In Tip Not Included Yvonne Monlaur plays Violet, a nightclub singer in a Playboy Bunny-esque lounge, and gets to sing two of Peter Thomas’ catchy tunes. (“I want to be near to you/I want to be kissing you/If I close my eyes/I’m in paradise.”) Truth be told it may not necessarily be Monlaur herself who sings – I strongly suspect that she was dubbed – but she nevertheless strikes quite a stylish pose in this black and white thriller. Her character is involved with an unemployed chemist (Christian Doermer) whose expertise is needed to develop bombs for an ingenious heist by the Charles Gang. His attempt to double-cross his gang by selling the info out to a mysterious stranger (Rainer Brandt) leads to his early death.
Cotton first encounters Violet and her boyfriend when he visits the bar in which she performs in order to enjoy a relaxing after work whiskey. Needless to say, he is not able to finish his drink: A little bit less than a sip later he is already madly involved in an elevator brawl with a couple of thugs who are after Violet’s sweetheart.
From then on the film takes off with the usual breathtaking speed that can be expected from a movie of the series. The film’s heist of an armed treasury van involves a clever magnetic bomb device that gets attached to the van from underneath a bridge and blows the car to pieces. Cotton nobly accepts responsibility for sending the multi million dollar transport off to prevent the suicide of the guilt ridden director of the treasury department (Walter Rilla)… just to see him succumb to a heart attack only seconds later! That temporarily costs Cotton his licence, though it’s still him who Violet prefers to call when she gets kidnapped. When Cotton takes the call in his swell apartment he is seen wearing a suave bathrobe with JC monogram. He straight away jumps into his Jaguar to save the damsel. He can save Violet in a big shoot out, nearly gets arrested – suspended FBI agents shouldn’t carry guns! –, then follows a lead into a wrestling arena. One double cross follows the other. There just ain’t no loyalty amongst thieves any more. And just when the pace threatens to slow down we see gangster moll Mary (Birke Bruck) taking a very revealing shower. She wears nothing but her glasses which manage to stay steam free. Wow, that was a first for a Cotton Krimi! Cotton generally has little time for romantic hanky panky so fast forward to a scene where he nonchalantly jumps off a sky scraper (!) to hang on to an escaping helicopter. The subsequent flight action is marred by the dodgy rear projection, yet picks up when the helicopter approaches a lake and we see the stunt man hanging on for his life when his feet are gliding through the water.
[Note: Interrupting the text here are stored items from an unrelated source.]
# Properties predicted by machine learning for possibly hypothetical materials

Crystal & Space group & Method & Birefringence δ \\
\hline
BeB$_{2}$S$_{4}$ & Pc, monoclinic & ML-r²SCAN, of the electrons alone, at long wavelengths & 0.04 \\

Surrogate-model predictions (not first-principles results):

With ML-r²SCAN, we obtain for CuAgMg4 (P4/mmm, tetragonal) an ε2^inter(5 eV) of 1.8.
Calculations on LiMnCo3SbRh2 (P-3m1) with ML-r²SCAN yield an ε2^inter(5 eV) of 6.9.
With ML-r²SCAN, we obtain for Cs3MnH6 (Fm-3m) an ε2^inter(5 eV) of 1.9.
Calculations on SrIrIn4 (Cmcm) with ML-r²SCAN yield an ε2^inter(5 eV) of 5.5.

formula	symmetry	method	Drude plasma frequency [eV]
Sr2ZnIn4Ga3	P-4m2	ML-r2SCAN	4.21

At the ML-r2SCAN level, SrLa3SbSe4 (space group R3) shows a predicted smallest valence-to-conduction band separation at the same k-point of 1.29 eV.
At the ML-HSE06 level, triclinic Na2Li2Pr4Re2Si2O17 (space group P-1) (remark: 4f levels left out) shows a predicted smallest valence-to-conduction band separation at the same k-point of 1.74 eV.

# Machine-learning estimates (not first-principles results)

crystal, theory, remark, result
P21/c LaVO4(010) on Pnnm RuP2(010), ML-r2SCAN+rVV10 with HSE06 band edges, -, VBO (LaVO4 − RuP2) -2.99 eV
tetragonal SrO2(001) on a tetragonal Ca3BN3(110) substrate, ML-r2SCAN+rVV10 with HSE06 band edges, -, VBO (SrO2 − Ca3BN3) -2.65 eV
"tetragonal CsAuCl3(100) on a cubic CuI(110) substrate, fit 2", ML-r2SCAN+rVV10 with HSE06 band edges, -, VBO (CsAuCl3 − CuI) -0.54 eV
hexagonal AlN(10-10) on a cubic GaAs(100) substrate, ML-r2SCAN+rVV10 with HSE06 band edges, -, VBO (AlN − GaAs) -2.42 eV
P-3m1 SnS2(0001) on F-43m TiCoSb(110), ML-r2SCAN+rVV10 with HSE06 band edges, -, VBO (SnS2 − TiCoSb) -0.97 eV
tetragonal BiOCl(001) on a CaFe2O4-type SrY2O4(100) substrate, ML-r2SCAN+rVV10 with HSE06 band edges, -, VBO (BiOCl − SrY2O4) -2.71 eV
trigonal MgI2(0001) on a pyrochlore Ca2Ta2O7(110) substrate, ML-r2SCAN+rVV10 with HSE06 band edges, -, VBO (MgI2 − Ca2Ta2O7) -1.06 eV
tetragonal LaCuOSe(100) on a hexagonal WS2(0001) substrate, ML-r2SCAN+rVV10 with HSE06 band edges, -, VBO (LaCuOSe − WS2) 0.76 eV
4H-CdBr2(0001) [4H polytype] on a cubic MnSe(100) substrate, ML-r2SCAN+rVV10 with HSE06 band edges, -, VBO (CdBr2 − MnSe) -3.25 eV
hexagonal InN(11-20) on a tetragonal BaTiO3(100) substrate, ML-r2SCAN+rVV10 with HSE06 band edges, -, VBO (InN − BaTiO3) 1.12 eV
C2221 BaNb2O6(001) on Pm-3m SrZrO3(110), ML-r2SCAN+rVV10 with HSE06 band edges, -, VBO (BaNb2O6 − SrZrO3) -0.57 eV
rock-salt NaI(100) on a cubic InSb(100) substrate, ML-r2SCAN+rVV10 with HSE06 band edges, -, VBO (NaI − InSb) -2.40 eV
Cm AlGa3N4(010) [wurtzite (11-20)] on I4/mmm CaO2(001), ML-r2SCAN+rVV10 with HSE06 band edges, -, VBO (AlGa3N4 − CaO2) 1.09 eV
rhombohedral CdCN2(01-12) on a trigonal BaMg2Sb2(0001) substrate, ML-r2SCAN+rVV10 with HSE06 band edges, -, VBO (CdCN2 − BaMg2Sb2) -1.64 eV
I-42d SiO2(100) on F-43m InAs(110), ML-r2SCAN+rVV10 with HSE06 band edges, -, VBO (SiO2 − InAs) -4.01 eV
rhombohedral GaBO3(10-11) on an orthorhombic PbBr2(001) substrate, ML-r2SCAN+rVV10 with HSE06 band edges, -, VBO (GaBO3 − PbBr2) -1.72 eV
trigonal La2O3(0001) on a tetragonal BiOF(001) substrate, ML-r2SCAN+rVV10 with HSE06 band edges, -, VBO (La2O3 − BiOF) 0.92 eV
Fm-3m HgF2(110) on P-4m2 CdZnTe2(100) [zincblende (110)], ML-r2SCAN+rVV10 with HSE06 band edges, -, VBO (HgF2 − CdZnTe2) -2.56 eV
P4/nmm LaOCl(001) on P42/mnm TiO2(110), ML-r2SCAN+rVV10 with HSE06 band edges, -, VBO (LaOCl − TiO2) -0.07 eV
"Cmc21 Ag2GeS3(110) on F-43m CdSe(100), fit 3", ML-r2SCAN+rVV10 with HSE06 band edges, -, VBO (Ag2GeS3 − CdSe) 0.11 eV
C2/m Ca3V2O8(100) on I-42m Cu2CdGeSe4(001), ML-r2SCAN+rVV10 with HSE06 band edges, -, VBO (Ca3V2O8 − Cu2CdGeSe4) -3.15 eV
trigonal SrZn2As2(10-11) on a spinel MgSc2S4(100) substrate, ML-r2SCAN+rVV10 with HSE06 band edges, -, VBO (SrZn2As2 − MgSc2S4) 2.31 eV
antifluorite Na2O(111) on a tetragonal BaSe3(100) substrate, ML-r2SCAN+rVV10 with HSE06 band edges, -, VBO (Na2O − BaSe3) 0.64 eV
"cubic KCl(110) on a pyrochlore Gd2Sn2O7(110) substrate, fit 2", ML-r2SCAN+rVV10 with HSE06 band edges, 4f levels left out, VBO (KCl − Gd2Sn2O7) -0.55 eV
# A fitted model's guesses for real and hypothetical materials (not calculations)

We ran ML-r2SCAN+rVV10 on β-Ag8SnSe6 and found that its vibrational free energy at 200 K is -25.5 meV per atom.

We ran ML-r2SCAN+U on As3 Fe1 Hf1 Mg1 O12 (R3c) and found that its electron effective mass along c is 32 m0.

We ran ML-r2SCAN on Pd1 Pt4 Zr1 (Cmcm) and found that its DOS at the Fermi level (SOC included) is 0.597 per eV per atom.

We ran ML-r2SCAN+U shifted to the HSE06 gap on Cr1 K3 O8 P2 (Cmcm) and found that its photon energy at which the direct absorption coefficient reaches 10 μm⁻¹ is 5.67 eV.

We ran ML-r2SCAN on NiNbGe2 (P21/m) and found that its free-carrier plasma energy without interband screening is 2.81 eV.

We ran ML-r2SCAN+rVV10 on Ge1 S4 Sc4 (P-4m2) and found that its 11 component of the elastic stiffness tensor in Voigt notation is 163 GPa.

We ran ML-r2SCAN + spin-orbit coupling on Cr1 Mg1 N4 Sr2 (Pmmn) and found that its linear-in-k valence-band spin-splitting parameter is 0.0000 eV Å.

We ran ML-r2SCAN on Hf17 La2 (R-3m) and found that its reflectivity at the dip wavelength is 53.3 %.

Ge0.875Sn0.125/MgS0.9375Te0.0625, strained to GaAs (001) / ML-HSE06 + spin-orbit coupling (remark: this method failed a lab check) / conduction band discontinuity ΔEc (positive if higher in the second layer): 0.59 eV
Nb10SSi6(10-10) (P-31m, no. 162) / ML-r2SCAN meta-GGA / WF: 4.59 eV
Ir (Fm-3m, no. 225), Ge at infinite dilution / ML-r2SCAN meta-GGA / solution energy relative to the elemental solute: 0.46 eV
gadolinium scandate (001)/tin niobate (11-1) / ML-r2SCAN+rVV10 (remark: this method failed a lab check) / work of separation per unit area: 1.52 J/m2
As40Sb8S52 glass / ML-r2SCAN+D3 (remark: a learned potential made the glass) / formation energy E_f: -0.07 eV per atom
CoGa3 on Ga2AsSb(110) / ML-r2SCAN meta-GGA / interfacial energy: 0.79 J/m2
GeLa2P2Sr4Te4(01-1) (P-1, no. 2), from the bulk band edges / ML-HSE06 hybrid DFT / ionization potential: 4.00 eV
Ca2PtSr (Cmcm, no. 63) / ML-r2SCAN+rVV10 / rigidity modulus: 14.4 GPa
TaPd5Pt6 (Immm) / ML-r2SCAN meta-GGA / bulk modulus B0: 233 GPa
AsCdHgI(001) (Pmma, no. 51) / ML-r2SCAN+rVV10 / ionization potential: 5.70 eV
C8HCsN4O2 (P-1) / ML-HSE06 hybrid DFT / estimated band gap Eg: 2.40 eV
Mo3NS7Sc8Se4 (R-3m, no. 166) / ML-r2SCAN meta-GGA / bulk modulus B0: 99 GPa
In0.25Al0.125Ga0.625As/Al0.1875Ga0.8125As0.5P0.5 on GaAs(110) / ML-HSE06 + spin-orbit coupling (remark: this method failed a lab check) / conduction band discontinuity ΔEc (positive if higher in the second layer): 0.32 eV
Co2Sc6Zn(011) (Immm, no. 71) / ML-r2SCAN meta-GGA / WF: 3.56 eV
AsN15Tb3Te3Y13 (P-3m1, no. 164), T/K = 300 / ML-r2SCAN meta-GGA / lattice thermal conductivity κ_pure of isotopically pure material: 5.7 W/(m K)
Au6HfTi (C2/m, no. 12) / ML-r2SCAN meta-GGA / plasma energy: 3.65 eV
Ga2S3 (Ia-3, no. 206), temperature: 300 / ML-r2SCAN meta-GGA / isotope-pure κph at T = 300 K, averaged over directions (BTE, r2SCAN): 2.19 W/(m K)
platinum(100)/tetragonal barium titanate (100), lattice match 4 / ML-r2SCAN+rVV10 (remark: this method failed a lab check) / work of separation per unit area: 1.80 J/m2
F3LiOTi (Pna21, no. 33) / ML-r2SCAN meta-GGA / bulk modulus B0: 61 GPa
Al3ErNa6O9 (Fdd2, no. 43) / ML-HSE06 hybrid DFT (remark: 4f levels left out) / estimated band gap Eg: 5.01 eV
Al6S4Te8Zn3 (Fm-3m, no. 225) / ML-r2SCAN+rVV10 / formation enthalpy: -0.65 eV per atom
BiCa2F (P21/c, no. 14), C incorporated on the Bi sublattice / ML-r2SCAN+rVV10 with HSE06 band edges (remark: further charges may be stable) / (0/-) thermodynamic transition level above the valence band edge: 0.44 eV
ullmannite-type BiIrS, H incorporated on the S sublattice / ML-r2SCAN with HSE06 band edges (remark: further charges may be stable) / (+/0) thermodynamic transition level above the valence band edge: 1.06 eV
Cs2Cu3Se4 (R32, no. 155) / ML-TASK / estimated band gap Eg: 0.00 eV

For Monlaur this proved to be her final motion picture. She subsequently only had one more appearance in Der Tod läuft hinterher, an incredibly popular German TV Krimi serial in three parts that also starred a bunch of familiar faces from the Edgar Wallace movies such as Joachim Fuchsberger, Pinkas Braun and Elisabeth Flickenschildt.
Horst Tappert secured the part as the head of the treasury robbing Charles Gang after playing a similar part as the “Major” earlier on that year in Die Gentlemen bitten zur Kasse, a 3-part German TV mini-series based on the Great Train Robbery in 1963.
Rainer Brandt makes for a very convincing menacingly mysterious figure looming in the shadows. Though he is an excellent actor in his own right, he is primarily known for his dubbing work as he owns the most famous dubbing studio in Germany. He already had his first encounter with Jerry Cotton in the previous film 3-2-1 Countdown for Manhattan for which he dubbed Allen Pinson’s character Harry. Ironically for someone who is widely known for his dubbing work, his part in Tip Not Included required him for the largest part to loom silently in background.
Overall Tip Not Included is a very typical and entertaining example of the Jerry Cotton series at its best. This would be the last black and white production. The remaining movies were all shot in colour, though the subsequent one (Der Mörderclub von Brooklyn/Body in Central Park) still started with a black and white pre-credit scene that consisted of material shot but not used for Tip Not Included in which Cotton and Decker discover a bunch of gangsters hidden in Cotton’s apartment that is accessed with a private lift and contains a private mini race track with toy Jaguar.